Did you try putting a fuel pressure gauge on it to see if the pressure is right. Usually if the lift pump goes to zero and your still driving it its just a matter of time before the vp gives up
 
I've only had the fuel pressure checked by the dealer after the pump was installed. Guess that is the next thing to do. I'm assuming that the pressure, at the pump, should be 15 to 16 psi under full throttle. Correct? If not, then what? Another lift pump after I check for a clogged line? And yes, it is sluggish out of the hole compared with the '98 which has much more torc. Did 8. 0 several times in 40 to 60 accelleration test last night. But then the turbo was wound up. And no, I don't have a lead foot. Most of my driving is between 60 and 65 on the highway with a little bit of in-town stuff. Even lightened the truck by taking off the box and putting on a flat bed. Still no change.



Thanks guys.



Leonard
 
You won't see 15 or 16 PSI under full throttle with a stock fuel system. Between 5 and 9 is realistic for WOT and idle at 12+. This is always a real hot topic and everyone has an opinion about fuel pressure. These are the numbers that I have become comfortable with. You might want to invest in a full set of gauges. This is really the best way to monitor the conditions in real time.
 
Houser Here

I picked up a 1. 5 mpg gain by installing a new thermostat.
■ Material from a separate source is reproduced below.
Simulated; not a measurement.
{"formula": "Mg2IrAl", "space_group": "P6_3/mmc", "property": "orbital make-up of the electronic states", "method": {"name": "r²SCAN, with Löwdin's projections of the states", "program": "our DFT code", "known_error": "In our tests on 61 crystals, our DFT code and VASP agreed within 0.05 eV on a centre and 1 point on a share nine times in ten, but another choice of orbitals often changes a share by 10 to 60% of itself, and typically moves a centre by 0.1 eV, or by 0.3 for an early metal's d and 0.7 for a metal's p."}, "notes": ["Our DFT code projects the states on free atoms' orbitals, made orthogonal by Löwdin's method, and our own script averages over energy, so counts and shares are approximate.", "A shell's centre is the mean energy of the middle 80% of its filled states, over all its element's atoms, and its marks are the means around their 10% and 90% points. Its count includes its share of the bonds, so a formally empty shell has one too.", "Energies are from the Fermi level, and states are counted down to −12 eV, or −17 for Al 3p. A shell may have gaps between its marks, so its centre is a mean and needn't be a level. Weight in a distant band can pull a mark far out, and the centre too.", "Densities of states are of both spins, and are converged to about 5%, except beside narrow peaks and in dips. Those at the Fermi level are averaged over about 0.1 eV, so beside a steep edge they take in its tail.", "The rest of the states lies in shells that aren't named, such as most elements' outer s, or in no orbital, as between the atoms. Most metals' empty p shells aren't projected on, so their neighbours' counts and shares take in part of that weight.", "These states are calculated without spin–orbit coupling, which would split Ir 5d."], "values": {"filled_shells": {"Ir 5d": {"electrons_per_atom": 8.5, "centre_eV": -2.69, "lower_mark_eV": -4.1, "upper_mark_eV": -1.5}, "Al 3p": {"electrons_per_atom": 2.7, "centre_eV": -3.17, "lower_mark_eV": -5.8, "upper_mark_eV": -0.4}}, "states_at_the_fermi_level_per_eV_per_atom": 0.58, "mean_states_per_eV_per_atom_in_ranges_from_the_fermi_level": {"−1.5 to 0 eV": 0.4, "−0.3 to 0 eV": 0.49, "0 to 0.3 eV": 0.53, "0 to 1.5 eV": 0.26}, "shares_at_the_fermi_level_percent": {"Al 3p": 38, "Ir 5d": 23, "the rest": 39}, "states_at_the_fermi_level_per_eV_per_atom_of_its_element": {"Ir 5d": 0.53, "Al 3p": 0.89}}, "structure": {"cell": {"a": 4.328, "c": 8.575}, "sites": [["Mg", "4f", "1/3", "2/3", 0.5804], ["Ir", "2c", "1/3", "2/3", 0.25], ["Al", "2b", 0, 0, 0.25]], "relaxed_in": "r²SCAN", "starting_structure": "a calculated one from the Alexandria database"}, "ground_state": {"method": "r²SCAN", "program": "our DFT code", "energy_above_hull_meV_per_atom": 0, "magnetic_order": "none"}, "notes_on_the_results": {"notes": ["Within 1.5 eV of the Fermi level the density of states, per eV and atom and averaged over about 0.1 eV, is highest (0.59) at +0.05 eV. It stays above half of that from −1.33 to +0.47 eV. Within 1.5 eV of the Fermi level it is lowest (0.14) at +1.20 eV."]}, "run_times": {"this_property": ["Our DFT code, r²SCAN single point with density of states (8 atoms, 400 k-points, 2,592-point k-mesh for the density of states): 22 s on 4 vCPUs (AMD EPYC)."]}}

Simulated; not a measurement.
{"formula": "VFePt6", "space_group": "P4/mmm", "property": "magnetic ground state among collinear orders", "method": {"name": "r²SCAN", "program": "dft", "known_error": "On metals of V to Ni other than oxides and halides in our tests, it told rightly whether a magnet has a net moment or is an antiferromagnet in 82 of 96, made strong magnets' net moments 14% too large on average, and gave moments to 13 of 22 that have no magnetic order. Its competing phases and elements may have used any of our builds. Put on one zero, their energies agreed within 0.13 meV per atom in nine of ten, but about one magnetic run in fifty ended in another state."}, "notes": ["The moments are spins alone, and a site's is that within a sphere whose radius is about 0.4 of its atom's shortest bond.", "A label such as Pt1 counts that element's sites, in the structure's order.", "The values with spin–orbit coupling rest on a further run, with no atom moved and the spins started along c. All the others leave it out.", "The polarisation is averaged over about 0.1 eV.", "Moments that are too large can reverse the polarisation's sign, as they do in iron.", "In our tests r²SCAN made most magnetic metals' net moments too large, a few by over half. A weak moment can be several times too large, and even a large one may not be real."], "caution": "Some of these results are doubtful; see the notes after them.", "structure": {"cell": {"a": 3.89, "c": 7.784}, "sites": [["V", "1a", 0, 0, 0], ["Fe", "1b", 0, 0, 0.5], ["Pt", "1c", 0.5, 0.5, 0], ["Pt", "1d", 0.5, 0.5, 0.5], ["Pt", "4i", 0, 0.5, 0.2491]], "relaxed_in": "r²SCAN", "starting_structure": "a calculated one from the Alexandria database"}, "values": {"magnetic_order": "ferromagnetic", "kind_of_order_is_decided_in_this_method": true, "net_moment_μB_per_formula_unit": 6.16, "magnetisation_T": 0.61, "site_moments_μB": {"V": 1.49, "Fe": 3.61, "Pt1": 0.1, "Pt2": 0.29, "Pt3": 0.18}, "spin_polarisation_at_fermi_level_percent": 3, "with_spin_orbit": {"sizes_of_spin_moments_μB": {"V": 1.51, "Fe": 3.59, "Pt": {"from": 0.12, "to": 0.31}}, "net_spin_moment_μB_per_formula_unit": 6.26}, "without_it_on_the_same_k_points": {"sizes_of_spin_moments_μB": {"V": 1.51, "Fe": 3.6, "Pt": {"from": 0.14, "to": 0.33}}, "net_spin_moment_μB_per_formula_unit": 6.4}, "list_of_orders": [{"order": "parallel spins", "energy_meV_per_magnetic_atom": 0}, {"order": "spins opposed in none of the V–V pairs at 3.89 Å, none of the Fe–Fe pairs at 3.89 Å and half of the Fe–V pairs at 3.89 Å", "energy_meV_per_magnetic_atom": 28}, {"order": "Fe opposed to V (spins opposed in none of the V–V pairs at 3.89 Å, none of the Fe–Fe pairs at 3.89 Å and all of the Fe–V pairs at 3.89 Å)", "energy_meV_per_magnetic_atom": 29}, {"order": "spins opposed in all of the V–V pairs at 3.89 Å, all of the Fe–Fe pairs at 3.89 Å and none of the Fe–V pairs at 3.89 Å", "energy_meV_per_magnetic_atom": 41}]}, "ground_state": {"method": "r²SCAN", "program": "dft", "energy_above_hull_meV_per_atom": 0}, "notes_on_the_results": {"notes": ["By their coarse meshes of k-points, the list's energies can be several meV off.", "This is the lowest state found from 11 collinear starts. The list's distances and energies, per V or Fe atom, are from rougher runs with fewer k-points, on the structure relaxed from parallel spins. With the two compared states relaxed and with the full k-points, the best other state lies 23 meV per V or Fe atom higher. The list leaves out further states, from +30 up."]}}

My original one was running a little cold/Hot depending on the grade.
 
Intake Air Temperature sensor! I gained a couple MPG's when I changed mine out. Alot of people say they have good luck cleaning it but I never did so I just got into the habit of changing it every year or two. Here are some threads to read, check out the last one in the search, it has some great information.



Marco IAT Threads



I'm curious how you knew the lift pump went out without gauges, did the truck die on you? If so who knows how long the lift pump was actually out and the damage may already be done to the VP-44. These trucks will run with a dead lift pump most of the time. Also was the new lift pump checked after it was installed to make sure it is good? When my first LP died I was able to do the 40-60 test in 8 seconds, when I put a new one on I was able to do 40-60 in less than 7 seconds and probably closer to 6. Of course shortly there after it got even quicker from hanging around here.